━━━ DOCUMENT TEXT ━━━
How Do I Find the Right Career For Me?

JeraldDossantos

If you’re working on choosing a career, you’re probably confronting the question of “how do I find the right career for me”. Here are 5 things to think about that will help you through the career planning process of finding the right career.

1) Your Hobbies 
Think about what you like to do in your free time and what you’re good at. Do you like working with your hands? With your mind? Are you good with people? Do you prefer being alone? Do you coach a team or tutor kids? Spend time outdoors in nature? Do you like numbers? Puzzles? Writing? Particular kinds of video games? There are careers out there that make use of your skills and interests…and sometimes they’re not obvious. As an example, just because you’re a great little league coach doesn’t mean you should be a professional coach. But you do embrace leadership skills, which apply to a variety of careers and can guide you in your career search. Maybe you love music – you can work for an ad agency, or a theater, represent musicians, open a music club, work for a non-profit to get instruments into schools…Or maybe you love sports statistics – you can become an accountant or a mortgage banker or work for a sports team….You just need to do some research to connect the dots.
━━━
In the article on finding the right career, what careers are suggested for someone who loves sports statistics?
━━━ RECORDS ━━━
ML-r2SCAN meta-GGA gives RhAlO$_3$ (R$\bar{3}$, #148) a shear modulus of 130 GPa.

ML-r2SCAN meta-GGA gives the ($\bar{1}$11) surface of CuMoO$_3$ (P1, #1) a surface energy of 0.84 J/m2.

ML-r2SCAN meta-GGA gives α-Ga$_2$O$_3$ (0001) covered by Be$_5$Au an interface energy of -4.13 J/m².

ML-r²SCAN+rVV10 gives Sr$_2$Ba$_2$SbAsO (I4mm, #107) a hole mass of 0.33 m_e.

ML-r2SCAN meta-GGA predicts that amorphous As79Ti13Ta8 oxide (remark: a learned potential made the glass) has a formation energy of -2.06 eV/atom.

ML-HSE06 hybrid DFT gives amorphous SiScON (29.3 at.% Si, 6 at.% Sc, 58.9 at.% O and 5.8 at.% N) (remark: a learned potential made the glass) a predicted gap with tail states of 4.92 eV.

ML-r2SCAN meta-GGA gives AlSiP (Pmn2$_1$, #31) an electronic permittivity by r2SCAN of 9.1.

ML-r2SCAN meta-GGA predicts that the (010) surface of Sr3MnRhO6 (C2/c) (from the bulk band edges) has an ionization energy of 2.44 eV.

ML-r2SCAN meta-GGA predicts that Bi$_2$MnSe$_4$ (manganese bismuth selenide) (C2/m, #12) has a mean electron effective mass of 0.30 m_e.

ML-DFT (PBEsol) gives the (001) surface of InGe2Tb (Pnma) a surface energy of 0.83 J/m2.

ML-r2SCAN meta-GGA predicts that Ba$_3$Al$_4$Pd$_9$O$_{24}$ (P$\bar{4}$m2, #115) has a formation energy of -1.62 eV/atom.

ML-r²SCAN with hybrid band edges gives a-B$_{0.8}$Ra$_{0.2}$O$_{1.4}$/4H-SiC (remark: a learned potential made the glass; this method failed a lab check) an electron barrier of 2.06 eV.

ML-r2SCAN meta-GGA gives a dilute solid solution of scandium in Pb (metallic lead) (Fm$\bar{3}$m, #225) a heat of solution from its element of -0.44 eV.

ML-HSE06 hybrid DFT predicts that Cs$_2$AgSbBr$_6$ (caesium silver antimony bromide) (Fm$\bar{3}$m, #225) has a predicted band gap of 1.48 eV.

ML-r²SCAN+rVV10 with HSE06 band edges predicts that the In (110)/Cs$_2$ZrCl$_6$ (100) contact (remark: this method failed a lab check) has an electron barrier of 1.43 eV.

ML-r2SCAN meta-GGA gives a neutral vacant Sn site in Sn$_2$RhPd (Fm$\bar{3}$m, #225) (Sn-rich) a formation energy of 0.18 eV.

ML-r2SCAN meta-GGA gives HfPd$_6$Sn (P4/mmm, #123) a phonon-limited resistivity at 300 K of 17.2 μΩ cm.

ML-r²SCAN+rVV10 gives calcite-type MgCO$_3$ (10$\bar{1}$4) covered by Ni (111) (remark: this method failed a lab check) a work of separation of 0.63 J/m².

ML-r²SCAN with HSE06 band edges gives a Zr atom occupying a La lattice site in La$_2$ScAlO$_6$ (P2$_1$/c, #14) (remark: further charges may be stable) a transition level above valence band (+1/0) of 4.95 eV.

ML-r²SCAN+rVV10 with HSE06 band edges gives Ga$_2$AsP (001) [zincblende (100)] covered by AgCoO$_2$ (0001) a valence offset (film less substrate) of -0.83 eV.

ML-HSE06 with spin–orbit coupling gives In0.0625Ga0.9375As/AlAs0.5P0.5 on AlP(001) (remark: this method failed a lab check) an electron barrier from the first layer into the second of -0.38 eV.

an ML model of a dielectric-dependent hybrid with spin–orbit coupling gives the interface of KNbO$_3$ with SrZr$_x$Ge$_{1-x}$O$_3$ (x = 0.25), pseudomorphic on Sr$_{0.5}$Pb$_{0.5}$SnO$_3$(001) (remark: this method failed a lab check) a hole barrier from the first layer into the second of 0.07 eV.

ML-r²SCAN+rVV10 gives Ni(111) on YB6(111) (calcium hexaboride structure) (remark: this method failed a lab check) a work of separation of 3.04 J/m².

ML-r2SCAN meta-GGA gives Y3Rh4As4 (Immm) a plasma frequency of 2.76 eV.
━━━
**RESPONSE:**
Accountant, mortgage banker, or working for a sports team.